RE: Fwd: Re: HRRIs, IRIs, etc from Martin Duerst on 2007-06-27 (www-xml-linking-comments@w3.org from April to June 2007)

From: Martin Duerst <duerst@it.aoyama.ac.jp>
Date: Wed, 27 Jun 2007 19:38:22 +0900
To: Richard Tobin <richard@inf.ed.ac.uk>, "Grosso, Paul" <pgrosso@ptc.com>
Cc: <public-iri@w3.org>, "Richard Ishida" <ishida@w3.org>, "Felix Sasaki" <fsasaki@w3.org>, <www-xml-linking-comments@w3.org>, <public-xml-core-wg@w3.org>, public-i18n-core@w3.org
Message-Id: <6.0.0.20.2.20070627193357.08f40e40@localhost>

Hello Richard,

Very good catch, thanks. John Cowan has mostly already explained
things, I don't have much to add.

The problem with Unicode is that there are (on purpose) very very
many characters.
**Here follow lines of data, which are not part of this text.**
A machine-learned model estimated all of the following values to approximate the stated functional; they are not calculations or measurements. Some random noise has been added.

With the ML-estimated r2SCAN meta-GGA functional, the impurity-modified work of separation for Rh(111) on LiNbO3(11-20) (lithium niobate structure) with a sheet density of 9.8e14 F atoms per cm² between them (remark: not checked against measurements) works out to 0.9 J/m².
For the relaxed film-substrate work of separation of the Ag(111)/TaN-terminated Ta2N(11-21) (ε-Fe2N structure) interface after the addition of H at a coverage of 2/3 ML (remark: this method has passed no lab check, and failed one on pairs that react), ML-estimated r²SCAN+rVV10 yields 1.4 J/m².
Evaluating the interfacial work of separation for the W(110)/Co-terminated CoSi(111) (FeSi structure) boundary decorated with O at an areal density of 7.0 nm^-2 (remark: this method has passed no lab check, and failed one on pairs that react) with ML-estimated r²SCAN+rVV10 gives 2.1 J/m².
With the ML-estimated r²SCAN+rVV10 functional, the work of separation (relaxed, with the impurity staying on whichever surface gives the lower energy) for Cd(0001) in contact with B-terminated AlB2(0001) (aluminium diboride structure) across an interface containing 1.8 atoms/nm² of Cl (remark: this method has passed no lab check, and failed one on pairs that react) works out to 1.3 J/m².
If you need the work of separation (relaxed, with the impurity staying on whichever surface gives the lower energy) for a layer of NiAl(110) on a substrate of Ti2N(110) (anti-rutile structure) with H at an areal density of 4.8 nm^-2 sandwiched between them (remark: this method has passed no lab check, and failed one on pairs that react), ML-estimated r²SCAN+rVV10 gives about 1.9 J/m².
Our ML-estimated r²SCAN+rVV10 estimate of the relaxed work of separation (cost per unit area of detaching the film, with the impurity on the more favourable face) for Ta(110) on AlF3(11-20) (rhombohedral trifluoride structure) with 2.9 atoms/nm² of N where the two meet (remark: this method failed a lab check: a work of adhesion's change between two substrates) is 0.63 J/m².
The predicted work of separation after relaxation for SiC(11-20) (4H structure) coated with CuAu(101), with an amount of N equivalent to 0.75 ML at the boundary (remark: this method failed its lab check), using ML-estimated r²SCAN+rVV10, is 1.1 J/m².
The value we adopt for the ML-estimated r2SCAN meta-GGA work of adhesion (energy per area to part the interface into relaxed surfaces, leaving the impurity where the energy is lower) of Au(001) on MoB2(10-14) (rhombohedral MoB2 structure) with 8.6 atoms/nm² of S between them (remark: not checked against measurements) is 0.0 J/m².
For the relaxed work of separation (cost per unit area of detaching the film, with the impurity on the more favourable face) of the interface between Ag(111) and HfO2(001) (baddeleyite structure) containing S at 12.0 atoms per nm² (remark: not checked against measurements), ML-estimated r2SCAN meta-GGA yields 0.2 J/m².
Based on ML-estimated r2SCAN meta-GGA, the relaxed separation work (lower of the values for leaving the impurity on the film or on the substrate) for the Na(110)/Al2O3(0001) (corundum structure) junction incorporating a sheet density of 1.1e15 C atoms per cm² (remark: not checked against measurements) is estimated at about 0.6 J/m².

Both really needed characters, but also oddities.
In other cases, it might be easy to draw the line between useful
and oddity clearly, but the large number of characters/code points
effectively means that it's a slippery slope, and therefore different
specs easily get out of sync.

But I guess that in this area, it would also be possible to adapt
the IRI spec slightly, if there are very specific preferences
from the XML side.

Regards,    Martin.

At 18:23 07/06/26, Richard Tobin wrote:
>Can I clarify the status of some characters of the characters Martin
>listed, please?
>
>> http://www.w3.org/TR/REC-xml/#charsets allows (although, at least
>> in never versions, discourages):
>> [#xFDD0-#xFDDF],
>> [#x1FFFE-#x1FFFF], [#x2FFFE-#x2FFFF], [#x3FFFE-#x3FFFF],
>> [#x4FFFE-#x4FFFF], [#x5FFFE-#x5FFFF], [#x6FFFE-#x6FFFF],
>> [#x7FFFE-#x7FFFF], [#x8FFFE-#x8FFFF], [#x9FFFE-#x9FFFF],
>> [#xAFFFE-#xAFFFF], [#xBFFFE-#xBFFFF], [#xCFFFE-#xCFFFF],
>> [#xDFFFE-#xDFFFF], [#xEFFFE-#xEFFFF], [#xFFFFE-#xFFFFF],
>> [#x10FFFE-#x10FFFF]
>> 
>> In the IRI spec, these are excluded:
>>    ucschar        = %xA0-D7FF / %xF900-FDCF / %xFDF0-FFEF
>>                   / %x10000-1FFFD / %x20000-2FFFD / %x30000-3FFFD
>>                   / %x40000-4FFFD / %x50000-5FFFD / %x60000-6FFFD
>>                   / %x70000-7FFFD / %x80000-8FFFD / %x90000-9FFFD
>>                   / %xA0000-AFFFD / %xB0000-BFFFD / %xC0000-CFFFD
>>                   / %xD0000-DFFFD / %xE1000-EFFFD
>
>I see XML discourages FDD*, but the ucschar excludes both FDD* and
>FDE*.  Does anyone know the reason for this discrepancy?  FDE* seem to
>be also "not a character".
>
>ucschar also excludes E0***, which seem to be "tags" - what does that
>mean?
>
>ucschar also exclude FFF*, but XML makes no mention of them, except
>of course FFFE and FFFF which aren't allowed in XML at all.
>
>-- Richard

#-#-#  Martin J. Du"rst, Assoc. Professor, Aoyama Gakuin University
#-#-#  http://www.sw.it.aoyama.ac.jp       mailto:duerst@it.aoyama.ac.jp

Received on Thursday, 28 June 2007 01:10:13 UTC